Wanberg received a master’s in industrial design from Arizona State University in 2005 and a bachelor’s in industrial design with a minor in Japanese from Brigham Young University in 2000.

Jinseup (Ted) Shin

Jinseup “Ted” Shin, MFA, is a professor the Department of Industrial Design at Metropolitan State University of Denver. His areas of expertise include technology, product design, and future trends. Shin teaches Introduction to Industrial Design, Technical Drawing, and Digital Visual Techniques in ID and oversees student internships.

Before teaching at MSU Denver, he taught as an associate professor in the Department of Industrial Design at Southern Illinois University, Carbondale, for five years. Shin also worked for Samsung Electronics in South Korea for seven years, where he designed various products including Samsung’s first clamshell-type cellphone. He was one of 12 from over 700 Samsung designers to be placed in a special design program at the company, which allowed him to travel to many countries and study how different cultures impact design solutions.

Shin is a member of the Industrial Designers Society of America and co-authored an IDSA publication titled “Design Like a Chef,” in which he compares the complex roles of chefs and designers. Additionally, he is actively working with companies as a professional design consultant.

Shin received his master’s in Industrial and Product Design from the University of Illinois at Urbana-Champaign in 2001 and a bachelor’s in Industrial and Product Design from the Yeungnam University in South Korea in 1993.

David Klein

David Klein, M.F.A., is a professor in the Department of Industrial Design at Metropolitan State University of Denver.

His professional experience includes designing children’s riding toys and adult fitness equipment at Roadmaster Corporation, decorative designs at David Marshall Inc., and consumer electronics for Samsung Corporation in Seoul, Korea. Klein also completed a Fulbright-Hayes Seminar in the Czech and Slovak Republics, was a visiting scholar at the Beijing Academy of Science and Technology and has presented at IDSA and NCIIA national conferences. He is also a member of Industrial Designers Society of America (IDSA) and is in involved in the One World One Water Center at MSU Denver.

Klein received his master of fine arts in industrial design from University of Illinois at Urbana-Champaign and a bachelor of arts in product design from Southern Illinois University at Carbondale.

Devi Kalla

Devi K. Kalla, Ph.D., is currently employed at Metropolitan State University of Denver on a full time basis as a Tenure Track Faculty member with a position title of Professor of Mechanical Engineering Technology in the Department of Engineering Technology.
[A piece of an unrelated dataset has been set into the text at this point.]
0.9884, 0.2939, 0.6316], ["O", 0.8755, 0.9563, 0.8868], ["Er", 0.6211, 0.1661, 0.5022], ["O", 0.4329, 0.5349, 0.8585], ["Mg", 0.1632, 0.1822, 0.2611], ["Er", 0.8632, 0.0945, 0.3048], ["Mg", 0.9794, 0.9384, 0.4048], ["O", 0.2026, 0.216, 0.8783], ["Er", 0.3359, 0.1019, 0.5617], ["N", 0.508, 0.8933, 0.6703], ["Er", 0.2255, 0.4895, 0.2994], ["N", 0.2188, 0.1489, 0.3364], ["O", 0.3299, 0.5254, 0.6595], ["N", 0.0574, 0.4155, 0.5649], ["Mg", 0.5479, 0.8555, 0.4598], ["Er", 0.0773, 0.7852, 0.5928], ["O", 0.404, 0.7168, 0.5763], ["N", 0.7007, 0.7569, 0.8029], ["O", 0.7224, 0.0623, 0.7514], ["O", 0.7252, 0.8483, 0.2894], ["O", 0.8522, 0.4089, 0.6564], ["Er", 0.6955, 0.4307, 0.7058], ["Mg", 0.1572, 0.8848, 0.7767], ["Mg", 0.0882, 0.1924, 0.7356], ["Er", 0.8854, 0.2783, 0.7635], ["Mg", 0.4982, 0.7181, 0.8358], ["Er", 0.7194, 0.3552, 0.278], ["O", 0.251, 0.3757, 0.7684], ["N", 0.0958, 0.4882, 0.8119], ["O", 0.9877, 0.8233, 0.3518], ["O", 0.9959, 0.1776, 0.2383], ["O", 0.5493, 0.8956, 0.383], ["O", 0.1099, 0.2165, 0.6153], ["Mg", 0.0953, 0.2099, 0.3853], ["N", 0.6244, 0.4869, 0.2655], ["Er", 0.7622, 0.9758, 0.8247], ["N", 0.6747, 0.0078, 0.5055], ["Mg", 0.299, 0.8469, 0.515], ["O", 0.9703, 0.9014, 0.5906], ["N", 0.5517, 0.9132, 0.8441], ["Mg", 0.9798, 0.5969, 0.6929], ["Mg", 0.0405, 0.0717, 0.8502], ["O", 0.7988, 0.1388, 0.6218], ["H", 0.6866, 0.8322, 0.2552], ["H", 0.5838, 0.5061, 0.2336], ["H", 0.1797, 0.996, 0.2029], ["H", 0.9711, 0.7642, 0.2159], ["H", 0.1563, 0.5921, 0.8155], ["H", 0.5124, 0.9517, 0.8698], ["H", 0.2579, 0.2162, 0.9062], ["H", 0.3785, 0.238, 0.8435]]}, "definitions": "The barrier for holes is the channel's valence edge less the insulator's, and that for electrons is the insulator's conduction edge less the channel's. By our own rule, the glass's valence edge passes over one filled level for every 20 anions, which in oxides usually puts it 0.2 to 0.7 eV under the highest, and with nitrogen can put it further. Its conduction edge passes over up to as many empty levels that are spread over fewer than ten atoms.", "run_times": ["r²SCAN and HSE06 on the channel in our DFT code, 2 runs (3 to 12 atoms): 24 to 45 s each on 16 vCPUs (AMD EPYC, Intel Xeon).", "melt, quench and vibrations of the glass with PET-MAD, 6 runs (111 atoms): 1,550 to 1,617 s each on 4 vCPUs (AMD EPYC).", "r²SCAN relaxation of the glass in our DFT code, 6 runs (111 atoms): 179 to 303 s each on 16 vCPUs (AMD EPYC, Intel Xeon).", "levels of the glass in our DFT code, once with HSE06 and twice with dielectric-dependent PBE0, 6 runs (111 atoms): 250 to 359 s each on 16 vCPUs (AMD EPYC).", "melt and quench of the film with PET-MAD, 16 runs (144 atoms): 1,059 to 2,500 s each on 4 vCPUs (AMD EPYC, Intel Xeon).", "relaxation of the sheet on the film with PET-MAD and D3, 16 runs (180 atoms): 201 to 595 s each on 4 vCPUs (AMD EPYC, Intel Xeon).", "r²SCAN+rVV10 relaxation of the stack in our DFT code, 16 runs (180 atoms): 109 to 325 s each on 16 vCPUs (AMD EPYC, Intel Xeon)."]}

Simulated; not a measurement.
{"formula": "CoAgZn6", "space_group": "P4/mmm", "property": "relaxed structure and formation energy", "method": {"name": "r²SCAN", "program": "dft", "known_error": "On magnetic metals in our tests, it missed measured formation enthalpies by 0.08 eV per atom and volumes by 2% on average. Its competing phases and elements may have used any of our builds. Put on one zero, their energies agreed within 0.13 meV per atom in nine of ten, but about one magnetic run in fifty ended in another state."}, "notes": ["A learned potential took the relaxation's first steps, and DFT finished it. No distortion of lower symmetry was looked for, except any that an order of spins or orbitals brings, so the crystal may be unstable against one.", "The hull is built from a list of measured and predicted phases of these elements, in the same method. Most of those were relaxed by a learned potential and then loosely by DFT, which in a few left the potential's cell as it was.", "In our tests the cohesive energies of 22 transition metals missed by 0.4 eV per atom on average, and a compound carries its elements' errors in proportion.", "The states at the Fermi level are averaged over about 0.1 eV.", "A label such as Zn1 counts that element's sites, in the structure's order.", "The formation energy is relative to ferromagnetic fcc Co (lower in r²SCAN than its usual form), fcc Ag and hcp Zn.", "Our list of phases has no other structure of this formula, so none was compared.", "r²SCAN puts the magnetic metals Cr, Fe and Co too low in energy beside many of their compounds, so one that has been made can seem unstable, most of all where that element is among its competing phases. In our tests, the formation energies of CoSb, Co₂P, Zr₂Co, HfCo₂, FeGe, FeSi and Cr₃Si lay about 0.1 to 0.2 eV per atom above measured ones, but those of Pt's alloys with Cr or Fe (CrPt₃, FePt, FePt₃ and Fe₃Pt) lay about as far below.", "r²SCAN can give a metal moments that are too large, or that the real one lacks, and can choose the wrong order."], "values": {"formation_energy_eV_per_atom": -0.002, "energy_above_hull_meV_per_atom": 60, "cohesive_energy_eV_per_atom": 2.06, "band_gap_eV": 0.0, "states_at_fermi_level_per_eV_per_atom": 0.2, "unenhanced_sommerfeld_coefficient_mJ_per_K2_per_mol_of_atoms": 0.47, "density_g_per_cm3": 8.43, "volume_Å3_per_atom": 13.76, "magnetic_order": "ferromagnetic", "kind_of_order_is_decided_in_this_method": true, "net_moment_μB_per_formula_unit": 1.33, "dimensions_of_bonding": 3, "is_polar": false, "nearest_neighbours_Å": {"Co–Zn": 2.64, "Zn–Zn": 2.64, "Ag–Zn": 2.65}, "neighbours": {"Co": "12 Zn (8 at 2.64 and 4 at 2.65 Å) [cuboctahedron]", "Ag": "12 Zn (4 at 2.65 and 8 at 2.79 Å) [cuboctahedron]", "Zn1": "8 Zn at 2.64 Å and 4 Co at 2.65 Å [cuboctahedron]", "Zn2": "4 Ag at 2.65 Å and 8 Zn at 2.79 Å [cuboctahedron]", "Zn3": "2 Co at 2.64 Å, 8 Zn (2 at 2.64, 4 at 2.65 and 2 at 2.79 Å) and 2 Ag at 2.79 Å [cuboctahedron]"}, "shortest_distances_of_other_pairs_Å": {"Co–Co": 3.75, "Ag–Ag": 3.75, "Co–Ag": 3.92}, "lowest_mixture_of_other_formulas": [{"formula": "Co2Zn11", "space_group": "I-43m", "share_of_atoms": 0.677, "formation_energy_eV_per_atom": -0.065, "structure_is_from": "the Materials Project"}, {"formula": "Ag6Zn7", "space_group": "R-3m", "share_of_atoms": 0.271, "formation_energy_eV_per_atom": -0.052, "structure_is_from": "Alexandria"}, {"formula": "Co2Zn3", "space_group": "P4_132", "share_of_atoms": 0.052, "formation_energy_eV_per_atom": -0.069, "structure_is_from": "our own calculations"}], "energy_above_that_mixture_meV_per_atom": 60}, "structure": {"cell": {"a": 3.747, "c": 7.844}, "sites": [["Co", "1a", 0, 0, 0], ["Ag", "1b", 0, 0, 0.5], ["Zn", "1c", 0.5, 0.5, 0], ["Zn", "1d", 0.5, 0.5, 0.5], ["Zn", "4i", 0, 0.5, 0.2368]], "relaxed_in": "r²SCAN", "before_relaxation": {"source": "a calculated one from the Alexandria database", "space_group": "P4/mmm", "cell": {"a": 3.813, "c": 7.841}, "sites": [["Co", "1a", 0, 0, 0], ["Ag", "1b", 0, 0, 0.5], ["Zn", "1c", 0.5, 0.5, 0], ["Zn", "1d", 0.5, 0.5, 0.5], ["Zn", "4i", 0, 0.5, 0.2305]]}}, "run_times": {"relaxation_and_ground_state": ["The learned potential PET-OMat, first guess at the structure, which DFT may not use (8 atoms): 7 s on 4 vCPUs (AMD EPYC).", "r²SCAN single point, 20 runs: from 11 s (8 atoms, 294 k-points, light settings) to 54 s (16 atoms, 147 k-points, spin-polarised, light settings) on 4 vCPUs (Intel Xeon), summing to 9.4 min.", "r²SCAN single point, 9 runs (spin-polarised): from 6 s (16 atoms, 192 k-points, light settings) to 47 s (32 atoms, 108 k-points, light settings) on 16 vCPUs, summing to 3.1 min.", "r²SCAN relaxation, 9 runs (spin-polarised): from 12 s (8 atoms, 384 k-points, 6 steps) to 56 s (16 atoms, 440 k-points, 5 steps) on 16 vCPUs, summing to 3.9 min.", "r²SCAN single point with band energies (8 atoms, 784 k-points, bands at 205 k-points, spin-polarised): 22 s on 16 vCPUs (Intel Xeon).", "Together these used 2.6 vCPU-hours."]}}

Kalla has made substantial contributions to the hybrid and modern field of sustainable manufacturing science and engineering technology. His work has focused specifically in the areas of developing multiple regression analysis (MR) and committee neural network approximation (CN) models for predicting straight and oblique geometric cutting forces in milling operations using carbon fiber-reinforced polymer (CFRP) composites in the production process, establishing life-cycle databases to advance sustainable manufacturing practices in wind energy systems, and developing a framework to construct energy profiles and characterize the energy consumption involved in modern machining processes to support low carbon manufacturing.

Moreover, Kalla has a documented record of authorship in the field of endeavor. As evidence of his research success, Kalla’s work has resulted in at least 2 first-authored book chapters, 13 presentations, and 28 peer-reviewed scholarly publications, 16 of which are first-authored articles, appearing in leading international journals and international conference proceedings – an extremely productive and exemplary record compared to that of his peers in the mutual field of research.